American car designs typically ran in three-year cycles. Usually by the third year of a design, the car was in dire need of freshening. The 1957 Chevy, however, has been the exception to the rule. Changes from 1956 lowered the whole car through a combination of smaller wheels and body modifications, and the nose and tail were updated with Cadillac cues, resulting in what some call a “baby Eldorado.”
There are some, however, for whom that just right is not enough. An automobile, even a ’57 Chevy, represents a blank canvas for expression—expression of engineering and of art. Such was the case with this ’57 Bel Air Convertible.
Art should have a focal point. For this car, it is undoubtedly the 502-cubic inch big block Chevy engine, the impact of which is magnified by liberal use of chrome on every imaginable surface. The transmission is a sturdy Hydra-Matic. The front suspension has been upgraded with tubular control arms, and the power front disc brakes with drilled rotors have been fitted. The turbine-style alloy wheels are from Billet Specialties, and they are mounted with radial wide whitewall tires.

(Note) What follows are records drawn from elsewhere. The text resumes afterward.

Calculations on Hf4Ta2In5 (C2/c) with r2SCAN (remark: doubtful: it includes the strain energy of another functional's geometry) yield a formation energy from the elements of -0.13 eV atom⁻¹.
Calculations on CuPt-ordered GaAlAs₂ with HSE06 yield a calculated maximum gap around the Fermi energy of 1.741 eV and a calculated E_gap (HOMO-LUMO) of 1.741 eV.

Simulation summary

An O atom (bonded to 1 In, 1 Ga and 1 Zn; 3.43 Å from the defect) at interstitial H (charge -1; as H on metal; nearest metals Ga at 1.6 Å, In at 2.4 Å, Zn at 2.9 Å, Ga at 2.9 Å and Ga at 3.0 Å) in amorphous InGaZnO_x (In/Ga/Zn molar ratio 1/3/6) was studied in LAK on r2SCAN geometries (remark: such values missed their lab check; a learned potential made the glass; usually not the lowest form at this charge), where its oxygen-17 quadrupolar coupling C_Q equals 5.48 MHz.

Simulation summary

Q: What does PBEsol give for K2GaScO4 (P2/m)?
A: The me* is 0.37 m0.

Q: What does TASK give for BeCd3Se2Te2 (Cmm2)?
A: The me* is 0.18 m0.

Task: estimate the r²SCAN result for rhombohedral Ca₄Se₅Zn (R3̄m).
Answer: me* 0.54 m0

Task: estimate the r²SCAN result for Sc4GaAl3N8 (R3m).
Answer: me* 0.41 m0

Q: What does LDA give for ZnTiN2 (I-42d)?
A: The me* is 0.69 m0.

Q: What does r²SCAN give for trigonal NaRhS₂ (P3̄m1)?
A: The me* is 0.40 m0.

Task: estimate the PBEsol+D3(BJ)-ATM result for orthorhombic BaCaSr₂Te₄ (Cmmm) (remark: doubtful).
Answer: me* 0.33 m0

Q: What does r²SCAN give for NaAgCl6 (R-3)?
A: The me* is 2.52 m0.

Task: estimate the PBEsol result for orthorhombic AlCd₂O₂P (Cmc2₁).
Answer: me* 0.13 m0

Q: What does GAM give for trigonal S₃Se₃Sn₄Zn₂ (P3m1)?
A: The me* is 0.38 m0.

Task: estimate the HSE06 result for tetragonal GaIn₄Sb₅ (I4̄).
Answer: me* 0.02 m0

Q: What does EV93 give for Mg4SSe2Te (P-4m2)?
A: The me* is 0.25 m0.

Task: estimate the vdW-DF2 result for rhombohedral Ca₂HgS₄Zn (R3m).
Answer: me* 0.19 m0

Q: What does r²SCAN give for rhombohedral BiCl₆InRb₂ (R3)?
A: The me* is 0.91 m0.

Task: estimate the PBEsol+D3(BJ) result for cubic BaCaO₆RaSe (F4̄3m).
Answer: me* 0.49 m0

Q: What does PBEsol give for monoclinic MgO₄S₄Zn₇ (Cm)?
A: The me* is 0.17 m0.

## M-type gadolinium tantalate, Ta-site Bi, 1-in-4 replacement
PBEsol results
net spin moment of the cell: 28 μB
largest spin moment on one atom: 6.871 μB

## MgAg6Al (P4/mmm), Al-site Cd, 1-in-4 replacement
optPBE-vdW results
remark: doubtful: it includes the strain energy of another functional's geometry
substitution energy: 0.03 eV

## Ru2B3 (P63/mmc), Os substituting for Ru, 1 in 16
r2SCAN results
substitution energy: 0.17 eV

## LaTaN2O (Fmm2), N-site Si (6-fold site), 1-in-16 replacement
HSE06 results
remark: doubtful: it includes the strain energy of another functional's geometry
substitution energy: 6.47 eV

## CaPd3Sn2(201) surface [C2/m]
r²SCAN results
E_surf: 1.02 J m-2

## Zr3Cu4Si4(011) surface [Immm]
r²SCAN results
E_surf: 1.75 J m-2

1. gas-phase reaction Zr(CH3O)(MeCp)2(CH3) → Zr(MeCp)2(CH3) + CH3O: optB88-vdW//PBE0-D3(BJ) (remark: not checked against measurements) ΔH_rxn at 298 K 424.5 kJ mol⁻¹
2. 3C-SiC [F-43m], Y on C's site, charge +3, Y relaxed off the site: HSE06 (remark: from a small supercell, whose images affect the defect strongly) distance r(Y–Si) to the 2 nearest Si atoms adjacent to Y or to its site before relaxation 2.42 Å, Y–Si stretching force constant for the 2 nearest Si atoms among the neighbors of Y and of its initial site 14.7 eV/Å², distance r(Y–C) to the 4 nearest C atoms adjacent to Y or to its site before relaxation 2.51 Å, Y–C stretching force constant for the 4 nearest C atoms among the neighbors of Y and of its initial site 3.0 eV/Å², interatomic distance between Y and the 3rd through 4th nearest of the silicon atoms neighboring it or its unrelaxed position 2.77 Å, Y–Si bond-stretching force constant (3rd to 4th closest Si atoms among the neighbours of Y and of its original site) 6.8 eV/Å²
3. bare Ru(0001), gain peak (mostly the antisymmetric C-H stretch of CH3 bonded to N; the lower in wavenumber of 2 such) in the infrared difference spectrum (after less before, reacting groups only, field normal to the surface, 20 cm-1 line width) of the step Hf(NMe2)4 → Hf(NMe2)3* + NMe2*, 1.0 nm² cell: r2SCAN+rVV10 (remark: such values missed their lab check in r2SCAN+rVV10; the product may have lower forms) harmonic frequency 2992 cm⁻¹
4. the reaction CH2C* → CH2* + C* on Ni/Si-terminated NiSi(010) (axes b < a < c): optB88-vdW//rev-vdW-DF2 (remark: the same calculation in rev-vdW-DF2 missed its lab check) transition-state energy relative to the adsorbed reactant 1.87 eV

- gamma-silicon nitride [Fd-3m, no. 227], C at the N position (C(N)), 3.12% C: rSCAN net μ_spin per cell 1 μ_B, largest on-site spin moment 0.277 μ_B
- layered hexagonal aluminum nitride, (11-20)-oriented surface, 16.5 Å film: DFT (PBE) E_vac − E_CBM 2.49 eV; vs observed: AlN (P63mc): electron affinity = 1.9 eV
- intermetallic La3Y [P63/mmc, no. 194], (0001)-oriented surface, 12.0 Å film: DFT (PBE) surface energy σ 0.77 J/m²
- MgZnAl4O8 (magnesium zinc aluminum oxide) [F-43m, no. 216], neutral O self-interstitial (O(i)), 28-atom cell: DFT (PBE) maximum change in position of a host atom 0.871 Å
- GeSiN2O [Cm, no. 8], (0 1 0)-oriented surface, 6.0 Å film: HSE03 E_vac − E_CBM 4.52 eV
- La3Ni2B2N3 [I4/mmm, no. 139], (1 0 0)-oriented surface, 7.4 Å film: DFT (PBE) (remark: doubtful: it includes the strain energy of another functional's geometry) surface energy σ 1.41 J/m²
- CdZnSSe [P3m1, no. 156], (11-20)-oriented surface, 8.1 Å film: DFT (PBE) (remark: doubtful: it includes the strain energy of another functional's geometry) surface energy σ 0.27 J/m²
- MoSeTe [P3m1, no. 156], neutral missing Se atom (v(Se)) (site 1 of 4), 36-atom cell: r2SCANh calculated energy gap between occupied and unoccupied states 0.000 eV
- Ti3NbN4 (titanium niobium nitride) [R-3m, no. 166], (11-20)-oriented surface, 7.4 Å film: WC density of states within about 0.2 eV of the Fermi energy 0.515 states/eV per atom
- GaAl2As3 (gallium aluminum arsenide) [C2/m, no. 12], neutral As antisite on the Ga site (As(Ga)), 30-atom cell: DFT (PBEsol) mean outward relaxation of the nearest neighbours around the defect -0.003 Å, maximum change in position of a host atom 0.035 Å
- LuTiO3Cl [C2/m, no. 12], (1 0 0)-oriented surface, 14.3 Å film: DFT (PBE) surface energy σ 0.91 J/m²
- BaPtSi3 (barium platinum silicide) [I4mm, no. 107], (1 0 0)-oriented surface, 4.4 Å film: DFT (PBE) (remark: doubtful: it includes the strain energy of another functional's geometry) surface energy σ 0.73 J/m²
- TiPtSe2Te2 [Pm], sheet, 2 layers: r2SCAN+D3(BJ) average distance from each atom to its closest neighbor 2.569 Å, thickness excluding van der Waals radii 9.840 Å, mean spacing of neighbouring layers 6.361 Å
- ordered Zr0.5Ti0.5N [R-3m, no. 166], (11-20)-oriented surface, 7.7 Å film: DFT-LDA E_vac − EF 3.12 eV
- lead selenide (PbSe) [Cmcm, no. 63], nanosheet, 2 layers: HSE06@PBE calculated Eg 1.57 eV; vs observed: bulk PbSe (Fm-3m): band gap = 0.26 eV (295 K, optical absorption edge)
- Hf2P2S [P-3m1, no. 164], (11-20)-oriented surface, 7.5 Å film: PET-OMat-S+D3(BJ) (machine-learned potential) surface energy σ 1.12 J/m²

The car has power steering and air conditioning, the latter a rare original feature, so the outlets are correctly integrated into the lower surface of the instrument panel. The original instrument nacelles have been retained and have been fitted with a full, handsome complement of black-on-white gauges from Classic Instruments. A white leather-wrapped steering wheel sits atop a modern tilt column. A Custom Autosound stereo system has been installed, specially outfitted for the car with a bowtie Chevy emblem on the face.
1957 Chevrolet Bel Air Custom Convertible: Est. 350 bhp, 502 cu. in. OHV V-8 engine, three-speed automatic transmission, coil spring independent front suspension, live rear axle with semi-elliptic leaf springs, and disc-front and drum-rear power hydraulic brakes. Wheelbase: 115.0 in.